Sponsoring a conference, trade show, or community event is a real investment, and the return comes down to four things: a clean, readable booth, something useful for visitors to take with them, a reliable way to capture contact information, and a follow-up plan you actually run. The event itself is the easy part. The leads you collect, and what you do with them afterward, are where the money is. Here is how to set up each piece.
What You Need at the Booth
Two items do most of the work: a tablecloth and a retractable banner.
A tablecloth makes the table look finished. An 8-foot cloth fits most setups, so it is the safe default. Choose polyester, center your logo, and leave room on either side in case the table is smaller than expected. Skip fully printed cloths, because they look awkward when they do not fit the table exactly. See an example.
A retractable banner travels well and stands on its own. Aim for roughly 33 by 81 inches, which is visible without dominating the space. Keep the design simple: your logo, one key message, your website, and very little other text. Put the important details at the top, because if the banner sits behind a table, the top may be all anyone sees. See an example.
What to Hand Out
Give visitors something tangible to leave with.
Rack cards or brochures. Rack cards (about 4 by 9 inches) are easy to hold and hand out. You can also use the brochure from your OnNiche® messaging kit if purchased. Whatever you use, put your contact information and a clear statement of who you help front and center.
QR codes. For people who would rather go straight to their phone, add a QR code to the table or banner that links to your website or a dedicated landing page about your services.
Promotional Products Worth Keeping
A promotional product can pull people to your booth, but only if it is worth keeping. Cheap items get tossed before the attendee reaches the parking lot. Choose something practical, decent quality, and tied to your niche, so it stays useful and keeps your name in front of the person long after the event.

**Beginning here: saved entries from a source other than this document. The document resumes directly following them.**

Au30 -0.00301 -0.00160 0.00100
Au31 0.02561 0.01125 0.01254
Au32 0.00020 -0.00108 -0.00042
Au33 -0.00071 -0.00034 -0.00437
Au34 -0.00269 -0.00057 0.00194
Au35 0.00048 0.00061 -0.00012
Au36 0.00048 0.00034 -0.00091
Hg1 0.00050 0.00115 -0.00044
Hg2 0.00065 0.00039 -0.00047
Hg3 0.00594 -0.00192 -0.00227
Tl1 -0.00046 0.00102 0.00057
Tl2 -0.00051 0.00051 0.00122

Zn2 moved by -0.01500 0.00008 -0.00011
Na1 -0.00138 0.00021 0.00029
Na2 -0.00028 -0.00062 0.00000
Na3 0.00001 0.00020 0.00052
Na4 -0.00042 -0.00043 0.00028
Zn1 -0.00015 -0.00002 -0.00001
Zn2 0.07926 0.00181 -0.00209
Zn3 0.00125 0.00011 -0.00020
Zn4 -0.00217 0.00394 -0.00410
Zn5 -0.00063 -0.00003 -0.00001
Zn6 0.00024 0.00008 0.00107
Zn7 0.00066 -0.00055 -0.00105
Zn8 0.00023 -0.00066 0.00003
Zn9 0.00008 0.00019 -0.00139
Zn10 0.00067 0.00035 0.00025
Zn11 -0.00034 -0.00003 -0.00006
Zn12 -0.00111 0.00433 -0.00238
Ag1 -0.00176 0.00048 -0.00013
Ag2 -0.00150 0.00039 0.00124
Ag3 0.00001 -0.00028 0.00152
Au1 0.00134 0.00072 -0.00146
Au2 0.00108 -0.00478 0.01029
Au3 -0.00139 -0.00056 0.00038
Au4 0.00050 -0.00068 0.00015
Au5 -0.01432 0.01568 0.00864
Au6 0.00105 -0.00254 0.00062
Au7 -0.00027 0.00136 -0.00020
Au8 0.00025 0.00116 0.00130
Au9 0.00314 0.00052 -0.00196
Au10 -0.01757 -0.00952 -0.00860
Au11 -0.00005 -0.00019 -0.00063
Au12 -0.00114 -0.00065 0.00041
Au13 0.00079 0.00124 -0.00059
Au14 -0.00057 -0.00089 0.00010
Au15 -0.00086 0.00014 -0.00004
Au16 -0.00002 0.00016 -0.00009
Au17 0.00145 0.00092 -0.00177
Au18 -0.00078 -0.00018 0.00146
Au19 -0.00009 0.00018 0.00085
Au20 -0.00069 -0.00011 0.00073
Au21 0.00181 -0.00025 -0.00166
Au22 -0.00115 0.00018 0.00117
Au23 0.00383 -0.00639 0.00281
Au24 -0.00025 -0.00057 -0.00003
Au25 0.00127 -0.00064 -0.00117
Au26 -0.00267 0.00054 -0.00062
Au27 -0.02496 0.01158 0.00901
Au28 0.00242 0.00034 -0.00092
Au29 0.00112 0.00024 -0.00044
Au30 -0.00337 -0.00180 0.00113
Au31 -0.02680 -0.01187 -0.01226
Au32 0.00232 -0.00123 -0.00114
Au33 0.00643 -0.00163 0.00122
Au34 -0.00270 -0.00057 0.00176
Au35 -0.00016 0.00113 -0.00104
Au36 -0.00056 -0.00014 -0.00084
Hg1 0.00035 0.00064 -0.00028
Hg2 0.00073 -0.00012 -0.00008
Hg3 0.00034 -0.00145 -0.00301
Tl1 -0.00095 0.00120 0.00167
Tl2 -0.00158 -0.00061 0.00135

Zn2 moved by 0.00260 0.01477 -0.00007
Na1 0.00004 0.00071 0.00037
Na2 0.00049 -0.00007 -0.00043
Na3 -0.00001 0.00021 0.00057
Na4 0.00077 -0.00018 -0.00082
Zn1 -0.00120 0.00056 0.00043
Zn2 -0.01566 -0.06206 0.00640
Zn3 0.00006 0.00250 0.00266
Zn4 -0.00362 0.00081 -0.00314
Zn5 -0.00045 -0.00005 0.00018
Zn6 0.00012 0.00016 0.00089
Zn7 0.00054 -0.00078 -0.00084
Zn8 0.00051 -0.00040 0.00022
Zn9 -0.00013 0.00006 -0.00004
Zn10 0.00065 0.00043 0.00027
Zn11 -0.00047 -0.00011 0.00030
Zn12 -0.00233 0.00138 -0.00161
Ag1 -0.00168 0.00085 0.00036
Ag2 -0.00116 0.00134 0.00177
Ag3 0.00020 -0.00018 0.00116
Au1 0.00130 0.00065 -0.00106
Au2 0.00143 -0.00297 -0.01155
Au3 -0.00131 -0.00019 0.00035
Au4 0.00054 -0.00029 0.00027
Au5 -0.00810 0.00458 0.00350
Au6 -0.00002 0.01998 -0.00378
Au7 -0.00022 0.00155 0.00013
Au8 0.00057 0.00133 0.00170
Au9 0.00332 0.00037 -0.00205
Au10 0.00736 0.00106 0.00999
Au11 0.00004 -0.00006 -0.00085
Au12 -0.00070 -0.00076 -0.00003
Au13 -0.00040 0.00174 -0.00016
Au14 -0.00041 -0.00048 -0.00024
Au15 -0.00099 0.00001 0.00016
Au16 0.00023 0.00034 -0.00013
Au17 0.00159 0.00079 -0.00179
Au18 -0.00037 -0.00015 0.00125
Au19 -0.00012 0.00074 0.00059
Au20 -0.00089 -0.00020 0.00035
Au21 0.00198 -0.00043 -0.00223
Au22 -0.00126 0.00036 0.00128
Au23 0.00663 0.02765 -0.00992
Au24 0.00018 -0.00092 -0.00054
Au25 0.00131 -0.00071 0.00034
Au26 -0.00225 0.00021 -0.00039
Au27 -0.00603 -0.00070 0.00161
Au28 -0.00109 0.00344 0.00523
Au29 0.00118 0.00054 -0.00063
Au30 -0.00310 -0.00144 0.00109
Au31 0.01651 0.00162 0.00747
Au32 0.00131 -0.00140 -0.00094
Au33 0.00305 -0.00491 -0.00637
Au34 -0.00280 -0.00049 0.00201
Au35 0.00023 0.00095 -0.00048
Au36 0.00052 0.00102 -0.00090
Hg1 0.00066 0.00168 -0.00089
Hg2 0.00076 0.00051 -0.00111
Hg3 0.00358 -0.00178 -0.00263
Tl1 -0.00047 0.00110 0.00117
Tl2 -0.00045 0.00053 0.00146

Zn2 moved by -0.00260 -0.01477 0.00007
Na1 -0.00036 0.00005 0.00003
Na2 -0.00035 -0.00019 -0.00015
Na3 0.00001 0.00015 0.00051
Na4 -0.00048 0.00006 0.00009
Zn1 0.00032 -0.00188 -0.00027
Zn2 0.01574 0.06314 -0.00717
Zn3 0.00011 -0.00199 -0.00316
Zn4 0.00313 0.00019 0.00276
Zn5 0.00016 -0.00056 -0.00063
Zn6 0.00019 0.00021 0.00106
Zn7 0.00073 -0.00057 -0.00090
Zn8 0.00035 -0.00082 -0.00022
Zn9 0.00008 0.00024 -0.00130
Zn10 0.00061 0.00040 0.00004
Zn11 -0.00028 -0.00020 -0.00042
Zn12 0.00396 0.00014 0.00344
Ag1 -0.00167 0.00020 -0.00051
Ag2 -0.00159 0.00022 0.00125
Ag3 0.00024 -0.00052 0.00147
Au1 0.00182 0.00088 -0.00103
Au2 -0.00373 0.00002 0.01319
Au3 -0.00106 -0.00061 0.00045
Au4 0.00059 -0.00113 -0.00012
Au5 0.01196 -0.00096 -0.00488
Au6 -0.00414 -0.01877 0.00353
Au7 -0.00018 0.00126 -0.00029
Au8 0.00045 0.00103 0.00115
Au9 0.00354 0.00028 -0.00177
Au10 -0.01402 -0.00202 -0.00444
Au11 -0.00001 -0.00019 -0.00044
Au12 -0.00073 -0.00071 0.00012
Au13 0.00181 -0.00149 -0.00082
Au14 -0.00060 -0.00125 0.00020
Au15 -0.00075 -0.00007 0.00010
Au16 0.00017 -0.00010 -0.00007
Au17 0.00127 0.00084 -0.00180
Au18 -0.00081 -0.00034 0.00141
Au19 0.00029 -0.00017 0.00102
Au20 -0.00035 0.00057 0.00099
Au21 0.00158 -0.00004 -0.00111
Au22 -0.00087 -0.00016 0.00095
Au23 -0.00455 -0.02955 0.01074
Au24 -0.00022 -0.00098 -0.00013
Au25 0.00105 -0.00028 -0.00075
Au26 -0.00208 -0.00007 -0.00018
Au27 0.00458 0.00309 -0.00140
Au28 0.00089 -0.00441 -0.00759
Au29 0.00132 0.00022 -0.00055
Au30 -0.00329 -0.00194 0.00103
Au31 -0.01650 -0.00135 -0.00650
Au32 0.00120 -0.00090 -0.00061
Au33 0.00265 0.00302 0.00325
Au34 -0.00258 -0.00065 0.00169
Au35 0.00011 0.00078 -0.00067
Au36 -0.00061 -0.00082 -0.00086
Hg1 0.00020 0.00011 0.00017
Hg2 0.00061 -0.00025 0.00058
Hg3 0.00269 -0.00159 -0.00265
Tl1 -0.00094 0.00112 0.00106
Tl2 -0.00163 -0.00064 0.00112

Zn2 moved by 0.00408 0.00077 0.01441
Na1 0.00034 0.00069 0.00062
Na2 -0.00025 -0.00025 -0.00053
Na3 0.00001 0.00020 0.00053
Na4 -0.00021 -0.00016 -0.00055
Zn1 -0.00045 -0.00044 -0.00014
Zn2 -0.01957 0.00213 -0.07480
Zn3 -0.00029 0.00325 0.00122
Zn4 0.00380 -0.00350 0.00254
Zn5 -0.00032 0.00013 0.00013
Zn6 0.00002 0.00036 0.00104
Zn7 0.00069 -0.00073 -0.00068
Zn8 0.00040 -0.00045 0.00007
Zn9 0.00074 0.00058 0.00052
Zn10 0.00058 0.00031 0.00026
Zn11 -0.00046 0.00012 0.00118
Zn12 0.00465 -0.00356 0.00297
Ag1 -0.00166 0.00060 0.00021
Ag2 -0.00110 0.00111 0.00198
Ag3 0.00022 -0.00023 0.00091
Au1 0.00152 0.00107 -0.00077
Au2 -0.00972 -0.01035 0.02724
Au3 -0.00061 -0.00063 0.00097
Au4 0.00075 -0.00075 0.00040
Au5 -0.00214 0.00368 -0.00392
Au6 -0.00356 -0.00287 -0.00291
Au7 -0.00013 0.00138 -0.00014
Au8 0.00074 0.00122 0.00103
Au9 0.00354 0.00032 -0.00173
Au10 0.01198 0.00786 0.00905
Au11 -0.00003 -0.00018 -0.00041
Au12 -0.00113 -0.00063 0.00057
Au13 0.00041 0.00029 -0.00095
Au14 -0.00070 -0.00108 0.00027
Au15 -0.00080 -0.00004 0.00032
Au16 0.00019 0.00015 0.00017
Au17 0.00149 0.00086 -0.00176
Au18 -0.00058 -0.00014 0.00150
Au19 0.00024 0.00025 0.00104
Au20 -0.00057 0.00035 0.00083
Au21 0.00173 -0.00063 -0.00198
Au22 -0.00106 0.00008 0.00128
Au23 -0.00140 -0.00618 -0.00298
Au24 0.00020 -0.00139 -0.00048
Au25 0.00229 -0.00020 0.00202
Au26 -0.00194 0.00006 -0.00014
Au27 -0.00424 0.00149 -0.00392
Au28 -0.00082 0.00584 0.00299
Au29 0.00153 0.00035 -0.00030
Au30 -0.00304 -0.00172 0.00126
Au31 0.01923 0.00747 0.00557
Au32 0.00080 -0.00128 -0.00099
Au33 -0.00197 -0.00423 0.02811
Au34 -0.00270 -0.00056 0.00190
Au35 0.00038 0.00056 -0.00007
Au36 0.00023 0.00012 -0.00080
Hg1 0.00039 0.00029 -0.00012
Hg2 0.00056 -0.00051 0.00037
Hg3 0.00380 -0.00194 -0.00267
Tl1 -0.00105 0.00141 0.00145
Tl2 -0.00096 0.00008 0.00123

Zn2 moved by -0.00408 -0.00077 -0.01441
Na1 -0.00065 0.00007 -0.00022
Na2 0.00039 -0.00001 -0.00005
Na3 -0.00001 0.00015 0.00054
Na4 0.00050 0.00003 -0.00019
Zn1 -0.00041 -0.00090 0.00028
Zn2 0.01884 -0.00193 0.07383
Zn3 0.00045 -0.00269 -0.00177
Zn4 -0.00436 0.00464 -0.00294
Zn5 0.00003 -0.00074 -0.00058
Zn6 0.00030 0.00001 0.00091
Zn7 0.00057 -0.00062 -0.00105
Zn8 0.00046 -0.00077 -0.00007
Zn9 -0.00077 -0.00027 -0.00184
Zn10 0.00069 0.00053 0.00005
Zn11 -0.00029 -0.00043 -0.00130
Zn12 -0.00295 0.00493 -0.00113
Ag1 -0.00170 0.00044 -0.00035
Ag2 -0.00166 0.00045 0.00105
Ag3 0.00021 -0.00046 0.00173
Au1 0.00159 0.00045 -0.00132
Au2 0.00802 0.00815 -0.02712
Au3 -0.00177 -0.00016 -0.00018
Au4 0.00038 -0.00066 -0.00022
Au5 0.00631 -0.00008 0.00234
Au6 -0.00079 0.00239 0.00303
Au7 -0.00027 0.00143 -0.00002
Au8 0.00028 0.00115 0.00180
Au9 0.00333 0.00032 -0.00209
Au10 -0.01819 -0.00838 -0.00346
Au11 0.00006 -0.00007 -0.00087
Au12 -0.00030 -0.00083 -0.00048
Au13 0.00098 -0.00001 -0.00002
Au14 -0.00031 -0.00066 -0.00031
Au15 -0.00094 -0.00002 -0.00006
Au16 0.00021 0.00009 -0.00038
Au17 0.00138 0.00076 -0.00182
Au18 -0.00060 -0.00036 0.00117
Au19 -0.00008 0.00033 0.00056
Au20 -0.00066 0.00002 0.00049
Au21 0.00184 0.00015 -0.00136
Au22 -0.00106 0.00010 0.00096
Au23 0.00392 0.00655 0.00291
Au24 -0.00024 -0.00050 -0.00018
Au25 0.00005 -0.00080 -0.00247
Au26 -0.00240 0.00008 -0.00043
Au27 0.00271 0.00083 0.00418
Au28 0.00062 -0.00691 -0.00526
Au29 0.00098 0.00040 -0.00087
Au30 -0.00334 -0.00167 0.00087
Au31 -0.01960 -0.00760 -0.00451
Au32 0.00171 -0.00102 -0.00055
Au33 0.00729 0.00199 -0.02897
Au34 -0.00268 -0.00059 0.00181
Au35 -0.00005 0.00118 -0.00107
Au36 -0.00031 0.00009 -0.00096
Hg1 0.00046 0.00152 -0.00061
Hg2 0.00081 0.00075 -0.00091
Hg3 0.00248 -0.00143 -0.00262
Tl1 -0.00037 0.00081 0.00078
Tl2 -0.00114 -0.00020 0.00134

Zn3 moved by 0.01500 -0.00008 0.00011
Na1 0.00103 0.00053 0.00033
Na2 0.00021 -0.00011 -0.00052
Na3 0.00012 0.00040 0.00072
Na4 0.00031 0.00015 -0.00044
Zn1 0.00143 -0.00423 0.00361
Zn2 -0.00144 0.00039 -0.00039
Zn3 -0.07054 0.00135 0.00432
Zn4 -0.00040 0.00039 0.00069
Zn5 -0.00005 -0.00029 -0.00018
Zn6 0.00006 0.00010 0.00095
Zn7 0.00056 -0.00057 -0.00097
Zn8 0.00101 -0.00090 -0.00034
Zn9 0.00200 -0.00311 0.00288
Zn10 0.00062 0.00030 0.00024
Zn11 -0.00042 -0.00004 -0.00018
Zn12 0.00043 -0.00004 0.00098
Ag1 -0.00160 0.00053 -0.00011
Ag2 -0.00134 0.00071 0.00153
Ag3 0.00035 -0.00031 0.00130
Au1 0.02533 -0.01018 -0.00990
Au2 -0.00115 -0.00152 0.00079
Au3 -0.00131 -0.00040 0.00170
Au4 -0.00184 0.00195 -0.00676
Au5 0.01322 0.00937 0.00791
Au6 -0.00556 0.00029 -0.00174
Au7 0.00016 0.00139 -0.00009
Au8 0.00098 0.00091 0.00194
Au9 0.00391 -0.00007 -0.00170
Au10 0.01098 -0.01257 -0.00578
Au11 -0.00133 -0.00014 -0.00018
Au12 -0.00072 -0.00073 -0.00009
Au13 0.00078 0.00045 -0.00045
Au14 -0.00277 -0.00167 -0.00062
Au15 -0.00092 -0.00125 0.00020
Au16 0.00077 -0.00043 0.00031
Au17 0.00160 0.00084 -0.00197
Au18 -0.00058 -0.00017 0.00135
Au19 0.00063 0.00040 0.00075
Au20 -0.00328 0.00483 -0.00139
Au21 0.00208 -0.00020 -0.00165
Au22 -0.00101 0.00006 0.00076
Au23 0.00124 0.00029 0.00003
Au24 0.02194 0.00883 0.01074
Au25 0.00129 -0.00032 -0.00053
Au26 -0.00194 -0.00024 -0.00010
Au27 -0.00091 0.00128 0.00035
Au28 -0.00025 -0.00044 -0.00119
Au29 0.00132 0.00047 -0.00078
Au30 -0.00261 -0.00210 0.00155
Au31 0.00021 0.00020 0.00060
Au32 0.00142 -0.00116 -0.00065
Au33 -0.00015 0.00061 -0.00172
Au34 -0.00254 -0.00028 0.00181
Au35 0.00025 0.00092 -0.00040
Au36 0.00008 0.00019 -0.00086
Hg1 0.00063 0.00080 -0.00049
Hg2 0.00070 0.00032 -0.00024
Hg3 0.00272 -0.00150 -0.00299
Tl1 0.00189 0.00364 -0.00066
Tl2 0.00239 0.00207 -0.00227

Zn3 moved by -0.01500 0.00008 -0.00011
Na1 -0.00136 0.00022 0.00007
Na2 -0.00007 -0.00016 -0.00006
Na3 -0.00013 -0.00004 0.00037
Na4 -0.00001 -0.00028 -0.00029
Zn1 -0.00231 0.00298 -0.00356
Zn2 0.00088 0.00001 -0.00025
Zn3 0.07092 -0.00105 -0.00527
Zn4 -0.00002 0.00062 -0.00104
Zn5 -0.00024 -0.00032 -0.00027
Zn6 0.00026 0.00027 0.00100
Zn7 0.00071 -0.00078 -0.00077
Zn8 -0.00014 -0.00031 0.00035
Zn9 -0.00202 0.00332 -0.00413
Zn10 0.00064 0.00054 0.00007
Zn11 -0.00034 -0.00027 0.00007
Zn12 0.00115 0.00153 0.00081
Ag1 -0.00177 0.00052 -0.00004
Ag2 -0.00142 0.00085 0.00149
Ag3 0.00009 -0.00039 0.00133
Au1 -0.02402 0.01249 0.00848
Au2 -0.00119 -0.00131 0.00101
Au3 -0.00106 -0.00040 -0.00090
Au4 0.00306 -0.00338 0.00687
Au5 -0.00982 -0.00621 -0.00999
Au6 0.00119 -0.00070 0.00192
Au7 -0.00056 0.00142 -0.00006
Au8 0.00006 0.00145 0.00094
Au9 0.00294 0.00071 -0.00214
Au10 -0.01720 0.01082 0.01055
Au11 0.00137 -0.00009 -0.00109

# Simulated properties of AgB3PbF12, polymorph S1 (part 1 of 2)

The nominal charges in AgB3PbF12 are Ag +1, B +3, Pb +2 and F -1. A structure search gave the polymorphs and their orderings their names. “The learned potential” is the interatomic potential of that search. PET-MAD and PET-OMat are open learned potentials, and are named wherever they're used. Our DFT code, like VASP, is a plane-wave DFT code. These logs supplement a report on the compound, whose other calculations supply the inputs that aren't derived here.

S1, an ordered state, as relaxed in r²SCAN+rVV10 with no U, in fractional coordinates:
P21; a 8.884, b 6.141, c 8.999, α 90.0, β 119.4, γ 90.0
Ag 2a 0.043 0.009 0.998
B 2a 0.898 0.267 0.607
B 2a 0.707 0.253 0.099
B 2a 0.389 0.254 0.290
Pb 2a 0.336 0.259 0.668
F 2a 0.209 0.701 0.996
F 2a 0.793 0.784 0.789
F 2a 0.006 0.786 0.212
F 2a 0.542 0.752 0.533
F 2a 0.471 0.758 0.011
F 2a 0.987 0.764 0.457
F 2a 0.417 0.052 0.235
F 2a 0.766 0.458 0.174
F 2a 0.462 0.421 0.243
F 2a 0.790 0.449 0.545
F 2a 0.749 0.095 0.224
F 2a 0.801 0.076 0.563
Ag has 7 F at 2.40–2.82 Å; B has 4 F at 1.39–1.42 Å; Pb has 9 F at 2.52–2.74 Å.
By those neighbours, the Ag polyhedra share faces with one another and form chains; no two B share an anion; no two Pb share an anion. All the bonds between cations and anions together form a three-dimensional network.

A calculation below may use another cell or other axes, or relax the structure again.

## Charges and bonding of AgB3PbF12 in polymorph S1

It is one ordered structure, in space group P21.

Bader's analysis divides space at the surfaces across which the electron density has no gradient, so that each nucleus has a basin. The basins were found in the density of all electrons, rebuilt from the projector-augmented waves, with the weights of Yu and Trinkle in critic2. The smooth valence density was then added up in them, since a grid can't resolve the cusps at the nuclei.

The cell has 34 atoms, and these vectors in Å, which fix the axes x, y and z and all fractional coordinates: a₁ = (0.0000, -6.1414, 0.0000); a₂ = (-8.8838, 0.0000, -0.0087); a₃ = (4.4199, 0.0000, -7.8385). The density is that of r²SCAN+rVV10 in VASP at 600 eV, on a 4×3×3 mesh of k-points, and is tabulated on a grid of 90×128×144 points.

```
       N       E                     dE             d eps       ncg     rms          rms(c)
DAV:   1    -0.355943437278E+03   -0.35594E+03   -0.68523E+00  6616   0.196E+01    0.183E+00
DAV:   2    -0.355936887791E+03    0.65495E-02   -0.54946E-01  8152   0.530E+00    0.109E+00
DAV:   3    -0.355932931749E+03    0.39560E-02   -0.15164E-01  8288   0.227E+00    0.549E-01
DAV:   4    -0.355930072787E+03    0.28590E-02   -0.11338E-02  7736   0.778E-01    0.334E-01
DAV:   5    -0.355929219852E+03    0.85294E-03   -0.82116E-03  7384   0.594E-01    0.606E-02
DAV:   6    -0.355929234833E+03   -0.14982E-04   -0.44540E-04  8200   0.185E-01    0.491E-02
DAV:   7    -0.355929219044E+03    0.15789E-04   -0.27144E-04  8456   0.116E-01    0.162E-02
DAV:   8    -0.355929227443E+03   -0.83987E-05   -0.24962E-05  4112   0.485E-02
   1 F= -.35592923E+03 E0= -.35592923E+03  d E =-.508550E-25
```
DAV:   4    -0.976650585092E+03    0.43275E-01   -0.11421E-01  4952   0.166E+00    0.299E+00
DAV:   5    -0.976624889895E+03    0.25695E-01   -0.21277E-01  4616   0.198E+00    0.666E-01
DAV:   6    -0.976630234178E+03   -0.53443E-02   -0.57254E-02  4896   0.938E-01    0.745E-01
DAV:   7    -0.976631087236E+03   -0.85306E-03   -0.70940E-03  5032   0.353E-01    0.736E-01
DAV:   8    -0.976631720962E+03   -0.63373E-03   -0.18891E-03  5008   0.187E-01    0.497E-01
DAV:   9    -0.976632898352E+03   -0.11774E-02   -0.13692E-03  4832   0.146E-01    0.180E-01
DAV:  10    -0.976633563734E+03   -0.66538E-03   -0.31894E-04  3760   0.865E-02    0.766E-02
DAV:  11    -0.976634383272E+03   -0.81954E-03   -0.28567E-04  3088   0.728E-02    0.455E-02
DAV:  12    -0.976634907805E+03   -0.52453E-03   -0.17553E-04  3008   0.589E-02    0.622E-02
DAV:  13    -0.976635259550E+03   -0.35175E-03   -0.11577E-04  2824   0.515E-02    0.387E-02
DAV:  14    -0.976635791186E+03   -0.53164E-03   -0.49355E-04  3104   0.640E-02    0.531E-02
DAV:  15    -0.976635829581E+03   -0.38395E-04   -0.42454E-05  2352   0.622E-02    0.356E-02
DAV:  16    -0.976635847411E+03   -0.17830E-04   -0.14305E-05  2016   0.314E-02
   1 F= -.97663585E+03 E0= -.97663585E+03  d E =-.122405E-37
```

This is critic2's table, with the atoms in order of atomic number. Volumes are in bohr³, each of 0.14818 Å³. The last column has the valence electrons in each basin, and the columns cp, ncp and mult, which label the sites, aren't used. Nor are Pop and Lap, the sums of the whole density and its Laplacian, which the cusps spoil.

```
* Integrated atomic properties
# Integrable properties 1 to 4
# Id   cp   ncp   Name  Z   mult     Volume            Pop             Lap          electrons
  1    1    1      Li   3   --   4.15803332E+01  2.08867605E+00 -9.80704741E-02  2.08875694E+00
  2    2    2      Li   3   --   2.63321572E+01  2.09326226E+00 -2.42380285E-01  2.09317746E+00
  3    3    3      Li   3   --   2.93240821E+01  2.09969822E+00 -3.53384710E-02  2.10016603E+00
  4    4    4      Li   3   --   4.12638575E+01  2.08895028E+00 -5.06602854E-02  2.08923956E+00
  5    5    5      Cl   17  --   2.81168061E+02  1.83882967E+01 -1.38716297E+00  7.89122832E+00
  6    6    6      Cl   17  --   2.93088268E+02  1.75676555E+01 -7.84987138E-01  7.81233450E+00
  7    7    7      Cl   17  --   3.54867841E+02  1.76007301E+01  9.12652303E-01  7.78937726E+00
  8    8    8      Cl   17  --   3.55439636E+02  1.74953853E+01 -1.09723049E+00  7.79113095E+00
  9    9    9      Ge   32  --   1.04311849E+02  3.13782503E+01  2.14314785E+00  1.30536327E+01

How to Actually Capture Leads
This is the part that determines whether the event was worth the cost. Your goal is to collect as many qualified names as possible to nurture into appointments.
Run a raffle. Asking attendees to drop their contact information for a chance to win is one of the simplest ways to build your list. Pick a prize your niche actually wants, such as a gift card to a good restaurant, an experience, or a sought-after tech item. A free financial plan, by contrast, rarely works as a draw. Keep prize values within your firm's gift limits and the applicable SEC and FINRA rules before you commit to anything.
Capture digitally. A tablet or QR code where attendees enter their own information is faster than collecting business cards and saves you manual data entry later.
Outdoor Events: A Few Extras
For outdoor sponsorships like golf tournaments, two things are worth planning for.
A branded canopy provides shade and makes your booth easy to spot from across the field. And for events where alcohol is served, offering a drink can draw people in, but confirm with the organizers that it is allowed before you build a plan around it.
Following Up After the Event
The names you collected lose value by the day, so follow up quickly. A personalized email, text, or call turns a contact into a conversation. Map the process out before the event: who gets contacted, how, what message, and on what timeline, so nothing sits in a stack on your desk.
The Bottom Line
A good booth gets you noticed, but the lead list and the follow-up are what pay for the booth. Plan the capture and the follow-through first, then build the rest of the setup around them.